Otherwise, the Offeror is burdened by the same obligation to certify that neither it nor its Affiliates have been convicted or pled guilty to any of the enumerated offences within the relevant time periods. Where an Offeror makes a false declaration or has provided false or misleading information under the Provisions, they will be deemed ineligible to be awarded real property agreements and contracts for a period of 10 years, though this period may be abridged to five years at the Minister’s discretion if the Offeror enters into an Administrative Agreement.
Moreover, if an Offeror is charged with certain of the listed offences and is involved in pending criminal proceedings related thereto, then the Minister may suspend the Offeror from being awarded real property agreements and contracts for up to 18 months (subject to renewal).
 Except leases that contain an option to purchase.
 Note: the regime also applies to construction contracts and goods and services contracts.
 There is also a Public Interest Exemption which can apply where it is necessary for the public interest for the government to do business with an otherwise ineligible Supplier. This exemption will be applied on a case-by-case basis and requires an additional administrative agreement between the Supplier and PWGSC.

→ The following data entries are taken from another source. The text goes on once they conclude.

# Output of a DFT surrogate for known or invented materials

ML-r2SCAN+rVV10 with HSE06 band edges run on ZrSiS/single-layer WSe2 contact (remark: this method failed a lab check) finished: Schottky barrier Φn = 1.35 eV
ML-r2SCAN+rVV10 with HSE06 band edges run on Ti2CCl2/single-layer GaS contact (remark: this method failed a lab check) finished: Schottky barrier Φn = 1.10 eV
ML-r2SCAN+rVV10 with HSE06 band edges run on V(110)/single-layer PtTe2 contact (remark: this method failed a lab check) finished: Schottky barrier Φn = 1.06 eV
ML-r2SCAN+rVV10 with HSE06 band edges run on Ir(110)/single-layer HfSe2 contact (remark: this method failed a lab check) finished: Schottky barrier Φn = 0.42 eV
ML-r2SCAN+rVV10 with HSE06 band edges run on Mo(111)/single-layer SnS contact (remark: this method failed a lab check) finished: Schottky barrier Φn = 0.75 eV
ML-r2SCAN+rVV10 with HSE06 band edges run on monolayer WSSe (Se side down) on Zn(10-10) (remark: this method failed a lab check) finished: Schottky barrier Φn = 1.03 eV
ML-r2SCAN+rVV10 with HSE06 band edges run on monolayer SnS2 on TaC(100) (remark: this method failed a lab check) finished: Schottky barrier Φn = 0.14 eV
ML-r2SCAN+rVV10 with HSE06 band edges run on Cu(100)/single-layer α-In2Se3 (octahedral In down) contact (remark: this method failed a lab check) finished: Schottky barrier Φn = -0.44 eV
ML-r2SCAN+rVV10 with HSE06 band edges run on Pb(100)/single-layer TiS3 contact (remark: this method failed a lab check) finished: Schottky barrier Φn = 0.20 eV
ML-r2SCAN+rVV10 with HSE06 band edges run on monolayer h-BN on Ag(111) (remark: this method failed a lab check) finished: Schottky barrier Φn = 2.67 eV
ML-r2SCAN+rVV10 with HSE06 band edges run on TaC(100)/single-layer SnS contact (remark: this method failed a lab check) finished: Schottky barrier Φn = 0.54 eV
ML-r2SCAN+rVV10 with HSE06 band edges run on Co(10-10)/single-layer MoSi2N4 contact (remark: this method failed a lab check) finished: Schottky barrier Φn = 0.05 eV
ML-r2SCAN+rVV10 with HSE06 band edges run on monolayer PdSe2 on Fe(110) (remark: this method failed a lab check) finished: Schottky barrier Φn = 1.09 eV
ML-r2SCAN+rVV10 with HSE06 band edges run on RhTe2/single-layer GeS contact (remark: this method failed a lab check) finished: Schottky barrier Φn = 1.71 eV
ML-r2SCAN+rVV10 with HSE06 band edges run on TiN(100)/single-layer ZrNCl contact (remark: this method failed a lab check) finished: Schottky barrier Φn = -0.04 eV
ML-r2SCAN+rVV10 with HSE06 band edges run on Tl(10-10)/single-layer GaS contact (remark: this method failed a lab check) finished: Schottky barrier Φn = 0.36 eV
ML-r2SCAN+rVV10 with HSE06 band edges run on monolayer WSSe (Se side down) on Al(110) (remark: this method failed a lab check) finished: Schottky barrier Φn = 0.69 eV
ML-r2SCAN+rVV10 with HSE06 band edges run on Ag(110)/single-layer WSSe (Se side down) contact (remark: this method failed a lab check) finished: Schottky barrier Φn = 0.64 eV
ML-r2SCAN+rVV10 with HSE06 band edges run on Sb(0001)/single-layer WS2 contact (remark: this method failed a lab check) finished: Schottky barrier Φn = 0.40 eV
ML-r2SCAN+rVV10 with HSE06 band edges run on monolayer SnS on Cr(110) (remark: this method failed a lab check) finished: Schottky barrier Φn = 0.96 eV
ML-r2SCAN+rVV10 with HSE06 band edges run on RuO2(110)/single-layer SnSe contact (remark: this method failed a lab check) finished: Schottky barrier Φn = 0.99 eV
ML-r2SCAN+rVV10 with HSE06 band edges run on monolayer HfS2 on Ru(0001) (remark: this method failed a lab check) finished: Schottky barrier Φn = 0.41 eV
ML-r2SCAN+rVV10 with HSE06 band edges run on monolayer PtSe2 on PtTe (remark: this method failed a lab check) finished: Schottky barrier Φn = 0.84 eV
ML-r2SCAN+rVV10 with HSE06 band edges run on In(001)/single-layer TiS3 contact (remark: this method failed a lab check) finished: Schottky barrier Φn = 0.19 eV
ML-r2SCAN+rVV10 with HSE06 band edges run on RuAl(110)/single-layer SnO contact (remark: this method failed a lab check) finished: Schottky barrier Φn = 1.87 eV
ML-r2SCAN+rVV10 with HSE06 band edges run on Ta(111)/single-layer ZrNCl contact (remark: this method failed a lab check) finished: Schottky barrier Φn = -0.14 eV
ML-r2SCAN+rVV10 with HSE06 band edges run on VTe2/single-layer BiOBr contact (remark: this method failed a lab check) finished: Schottky barrier Φn = -0.01 eV
ML-r2SCAN+rVV10 with HSE06 band edges run on Bi(01-12)/single-layer phosphorene contact (remark: this method failed a lab check) finished: Schottky barrier Φn = 0.48 eV
ML-r2SCAN+rVV10 with HSE06 band edges run on monolayer PtS2 on Cr(100) (remark: this method failed a lab check) finished: Schottky barrier Φn = 1.89 eV
ML-r2SCAN+rVV10 with HSE06 band edges run on NbSe2/single-layer HfS2 contact (remark: this method failed a lab check) finished: Schottky barrier Φn = 0.83 eV
ML-r2SCAN+rVV10 with HSE06 band edges run on monolayer arsenene on Cd(10-10) (remark: this method failed a lab check) finished: Schottky barrier Φn = 0.61 eV
ML-r2SCAN+rVV10 with HSE06 band edges run on Cu(110)/single-layer SnS2 contact (remark: this method failed a lab check) finished: Schottky barrier Φn = 0.56 eV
Within ML-r²SCAN+rVV10, amorphous Nb36Mg31In27Sn6 oxide (remark: a learned potential made the glass) is found to have a formation energy E_f of -2.58 eV atom⁻¹.

amorphous Fe56K26P18 oxide was studied in ML-r²SCAN+rVV10 (remark: a learned potential made the glass), where its formation energy E_f equals -2.30 eV atom⁻¹.

amorphous Si71Y15Ca14 oxide was studied in ML-r²SCAN+rVV10 (remark: a learned potential made the glass), where its formation energy E_f equals -3.17 eV atom⁻¹.

amorphous H94K6 oxide was studied in ML-r²SCAN+rVV10 (remark: a learned potential made the glass), where its formation energy E_f equals -1.62 eV atom⁻¹.

Within ML-r²SCAN, amorphous Fe75Hf11N14 (remark: a learned potential made the glass) is found to have a formation energy E_f of -0.07 eV atom⁻¹.

Lu0.49Hf0.41Si0.1O1.029N0.484 glass was studied in ML-r²SCAN+rVV10 (remark: a learned potential made the glass), where its formation energy E_f equals -3.00 eV atom⁻¹.

amorphous La90B6Nb4 oxynitride with 46% N was studied in ML-r²SCAN+rVV10 (remark: a learned potential made the glass), where its formation energy E_f equals -2.54 eV atom⁻¹.

(In2O3)0.637(Ga2O3)0.133(MgO)0.23 glass was studied in ML-r²SCAN+rVV10 (remark: a learned potential made the glass), where its formation energy E_f equals -1.93 eV atom⁻¹.

Within ML-r²SCAN+rVV10, amorphous W50C29H21 at 2.418 g/cm³ (remark: a learned potential made the glass) is found to have a formation energy E_f of 0.39 eV atom⁻¹.

Ge48Sb13S39 glass was studied in ML-r²SCAN+rVV10 (remark: a learned potential made the glass), where its formation energy E_f equals -0.07 eV atom⁻¹.

Within ML-r²SCAN+rVV10, (ZnO)0.579(SnO2)0.368(Ga2O3)0.053 glass (remark: a learned potential made the glass) is found to have a formation energy E_f of -1.69 eV atom⁻¹.

B0.69Si0.31O1.045N0.406 glass was studied in ML-r²SCAN+rVV10 (remark: a learned potential made the glass), where its formation energy E_f equals -2.12 eV atom⁻¹.

amorphous Ta47W26Ge20Ti7 oxide was studied in ML-r²SCAN+rVV10 (remark: a learned potential made the glass), where its formation energy E_f equals -2.57 eV atom⁻¹.

Ni40Ta31Ti17Nb12 glass was studied in ML-r²SCAN (remark: a learned potential made the glass), where its formation energy E_f equals -0.07 eV atom⁻¹.

Within ML-r²SCAN+rVV10, amorphous B28Se72 (remark: a learned potential made the glass) is found to have a formation energy E_f of -0.23 eV atom⁻¹.

amorphous Au70Si11Ti10P9 oxide was studied in ML-r²SCAN+rVV10 (remark: a learned potential made the glass), where its formation energy E_f equals -1.49 eV atom⁻¹.

Ni66Al34 glass was studied in ML-r²SCAN (remark: a learned potential made the glass), where its formation energy E_f equals -0.36 eV atom⁻¹.

amorphous Al44Si22Mg20Zr14 oxynitride with 50% N was studied in ML-r²SCAN+rVV10 (remark: a learned potential made the glass), where its formation energy E_f equals -2.19 eV atom⁻¹.

Within ML-r²SCAN+rVV10, Ta0.79Si0.21O1.832N0.375 glass (remark: a learned potential made the glass) is found to have a formation energy E_f of -2.69 eV atom⁻¹.

Within ML-r²SCAN+rVV10, amorphous Al49La45Fe6 oxide (remark: a learned potential made the glass) is found to have a formation energy E_f of -3.44 eV atom⁻¹.

Within ML-r²SCAN+rVV10, Si57C43 glass (at.%, density 2.355 g/cm³) (remark: a learned potential made the glass) is found to have a formation energy E_f of 0.33 eV atom⁻¹.

Within ML-r²SCAN+rVV10, amorphous Ta71Ni29 oxide (remark: a learned potential made the glass) is found to have a formation energy E_f of -2.80 eV atom⁻¹.

Within ML-r²SCAN+rVV10, (Bi2O3)0.379(GeO2)0.579(ZnO)0.041 glass (remark: a learned potential made the glass) is found to have a formation energy E_f of -1.52 eV atom⁻¹.

(La2O3)0.62(Ta2O5)0.38 glass was studied in ML-r²SCAN+rVV10 (remark: a learned potential made the glass), where its formation energy E_f equals -3.54 eV atom⁻¹.

Within ML-r²SCAN+rVV10, Hf79Zr21 glass (density 2.134 g/cm³) (remark: a learned potential made the glass) is found to have a formation energy E_f of 0.21 eV atom⁻¹.

Zr61H39 glass (density 2.005 g/cm³) was studied in ML-r²SCAN+rVV10 (remark: a learned potential made the glass), where its formation energy E_f equals -0.36 eV atom⁻¹.

Within ML-r²SCAN+rVV10, Ge4Si16Te80 glass (remark: a learned potential made the glass) is found to have a formation energy E_f of 0.06 eV atom⁻¹.

Within ML-r²SCAN+rVV10, B66H23Si11 glass (density 1.928 g/cm³) (remark: a learned potential made the glass) is found to have a formation energy E_f of 0.16 eV atom⁻¹.

Si35C65 glass (at.%, density 2.052 g/cm³) was studied in ML-r²SCAN+rVV10 (remark: a learned potential made the glass), where its formation energy E_f equals 0.55 eV atom⁻¹.

(Ta2O5)0.493(TiO2)0.507 glass was studied in ML-r²SCAN+rVV10 (remark: a learned potential made the glass), where its formation energy E_f equals -3.11 eV atom⁻¹.

Within ML-r²SCAN+rVV10, amorphous Ta87Al13 oxynitride with 45% N (remark: a learned potential made the glass) is found to have a formation energy E_f of -2.22 eV atom⁻¹.

amorphous As30Te70 was studied in ML-r²SCAN+rVV10 (remark: a learned potential made the glass), where its formation energy E_f equals 0.13 eV atom⁻¹.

# Estimates from a network trained on simulations for known or invented materials (not first-principles results)

Calculations on the Yb(Zr) defect in Zr5Ge3O16 [C2, #5] with ML-r2SCAN with HSE06 band edges (remark: further charges may be stable) yield a transition level above valence band (0/-1) of 1.7 eV.
Calculations on the F(O) defect in CaCdTi2O6 [Pm, #6] with ML-r2SCAN with HSE06 band edges (remark: further charges may be stable) yield a transition level above valence band (0/-1) of 3.9 eV.
With ML-r2SCAN+rVV10 with HSE06 band edges, we obtain for Mg on In's site in AgInSe2 [I-42d] (remark: further charges may be stable) a transition level above valence band (0/-1) of 0.0 eV.
With ML-DD-RSH-CAM, we obtain for the Fe(In) defect in InGa2Sb3 [Cc, #9] (remark: further charges may be stable) a transition level above valence band (0/-1) of 0.1 eV.
Calculations on the Va(O) defect in Ca2Pd3O8 [R-3m, #166] with ML-DD-RSH-CAM (remark: further charges may be stable) yield a transition level above valence band (0/-1) of 2.2 eV.
Calculations on the Be(B) defect in Sr3B2S6 [C2/c, #15] with ML-r2SCAN with HSE06 band edges (remark: further charges may be stable) yield a transition level above valence band (0/-1) of 0.8 eV.
With ML-r2SCAN with HSE06 band edges, we obtain for the Zn(Ga) defect in Sr3Ga3SbSi2O14 [P321, #150] (remark: further charges may be stable) a transition level above valence band (0/-1) of 1.8 eV.
Calculations on the Li(Sr) defect in ordered Sr0.75Ca0.25O [Cmmm, #65] with ML-r2SCAN with HSE06 band edges (remark: further charges may be stable) yield a transition level above valence band (0/-1) of 0.8 eV.
Calculations on the Ca(i) defect in CaB2TeO6 [P-31c, #163] with ML-HSE06 (remark: further charges may be stable) yield a transition level above valence band (0/-1) of 3.1 eV.
Calculations on I on O's site in SCl2O6 [C2/c] with ML-r2SCAN+rVV10 with HSE06 band edges (remark: further charges may be stable) yield a transition level above valence band (0/-1) of 3.4 eV.
Calculations on the C(As) defect in BaBe2As2 [I4/mmm, #139] with ML-HSE06 (remark: further charges may be stable) yield a transition level above valence band (0/-1) of 0.0 eV.
Calculations on F vacancy in CaPtF6 [R-3] with ML-r2SCAN with HSE06 band edges (remark: further charges may be stable) yield a transition level above valence band (0/-1) of 3.8 eV.
With ML-HSE06, we obtain for the N(O) defect in perovskite yttrium scandate (remark: further charges may be stable) a transition level above valence band (0/-1) of 2.1 eV.
Calculations on the Nb(Si) defect in silicon oxide phosphate [R-3, #148] with ML-r2SCAN with HSE06 band edges (remark: further charges may be stable) yield a transition level above valence band (0/-1) of 5.6 eV.
Calculations on N on O's site in CaAu2O4 [I41/a] with ML-HSE06 (remark: further charges may be stable) yield a transition level above valence band (0/-1) of 2.6 eV.
Calculations on the Cl(O) defect in V2(SeO3)2(SeO4) [P21/c, #14] with ML-r2SCAN with HSE06 band edges (remark: further charges may be stable) yield a transition level above valence band (0/-1) of 2.7 eV.
With ML-HSE06, we obtain for the Sn(Bi) defect in BiP3S6 [Cm, #8] (remark: further charges may be stable) a transition level above valence band (0/-1) of 0.5 eV.
Calculations on the Va(Ag) defect in AgAl3As2Se2 [P-4m2, #115] with ML-DD-RSH-CAM (remark: further charges may be stable) yield a transition level above valence band (0/-1) of 0.2 eV.
Calculations on the F(O) defect in Na2NiO2 [I4/mmm, #139] with ML-HSE06 (remark: further charges may be stable) yield a transition level above valence band (0/-1) of 3.1 eV.
With ML-HSE06, we obtain for the Al(Si) defect in ordered Ge0.5Si0.5 [F-43m, #216] (remark: further charges may be stable) a transition level above valence band (0/-1) of 0.0 eV.
With ML-r2SCAN+rVV10 with HSE06 band edges, we obtain for the Ni(Zn) defect in Mg2CdZn2Te5 [I-4m2, #119] (remark: further charges may be stable) a transition level above valence band (0/-1) of 1.4 eV.
With ML-r2SCAN+rVV10 with HSE06 band edges, we obtain for the Va(Ge) defect in Ga4Ge5Bi6Se20 [R-3, #148] (remark: further charges may be stable) a transition level above valence band (0/-1) of 0.4 eV.
With ML-r2SCAN with HSE06 band edges, we obtain for the Se(F) defect in B3S3F3 [P63/m, #176] (remark: further charges may be stable) a transition level above valence band (0/-1) of 2.8 eV.
Calculations on the Si(As) defect in ordered InAs0.75P0.25 [Pmm2, #25] with ML-HSE06 (remark: further charges may be stable) yield a transition level above valence band (0/-1) of 0.0 eV.
With ML-r2SCAN with HSE06 band edges, we obtain for the Al(Ti) defect in Ca2Ti3O8 [C2/m, #12] (remark: further charges may be stable) a transition level above valence band (0/-1) of 1.1 eV.
With ML-DD-RSH-CAM, we obtain for O vacancy in SnAs2O6 [Pmna] (remark: further charges may be stable) a transition level above valence band (0/-1) of 4.1 eV.
With ML-DD-RSH-CAM, we obtain for the Sn(As) defect in skutterudite iridium triarsenide (remark: further charges may be stable) a transition level above valence band (0/-1) of 0.0 eV.
Calculations on the Cu(Mg) defect in ordered Mg0.5Zn0.5Se [Pmn21, #31] with ML-HSE06 (remark: further charges may be stable) yield a transition level above valence band (0/-1) of 1.0 eV.
With ML-r2SCAN with HSE06 band edges, we obtain for the Te(O) defect in Bi6SO12 [R-3, #148] (remark: further charges may be stable) a transition level above valence band (0/-1) of 2.4 eV.
With ML-HSE06, we obtain for the F(O) defect in Pb2(BO3)Br [P321, #150] (remark: further charges may be stable) a transition level above valence band (0/-1) of 3.6 eV.
With ML-HSE06, we obtain for the C(O) defect in Ba3P6O6N8 [P-3, #147] (remark: further charges may be stable) a transition level above valence band (0/-1) of 2.7 eV.
Calculations on interstitial Tl in TlNdS2 [R-3m] with ML-HSE06 (remark: further charges may be stable; 4f levels left out) yield a transition level above valence band (0/-1) of 1.5 eV.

 Including but not limited to parents and subsidiaries, as well as individuals, directors, officers and key employees, if (i) one controls or has the power to control the other; or (ii) a third party has the power to control both (see the Provisions for the full definition). Note that “control” is also defined in the Provisions.
 Offerors bidding as sole proprietorships or as joint ventures must provide the names of the owners. Offerors bidding as societies, firms or partnerships do not need to provide a list of names.
 There is also a Public Interest Exception in this version of the Provisions, with slightly different requirements.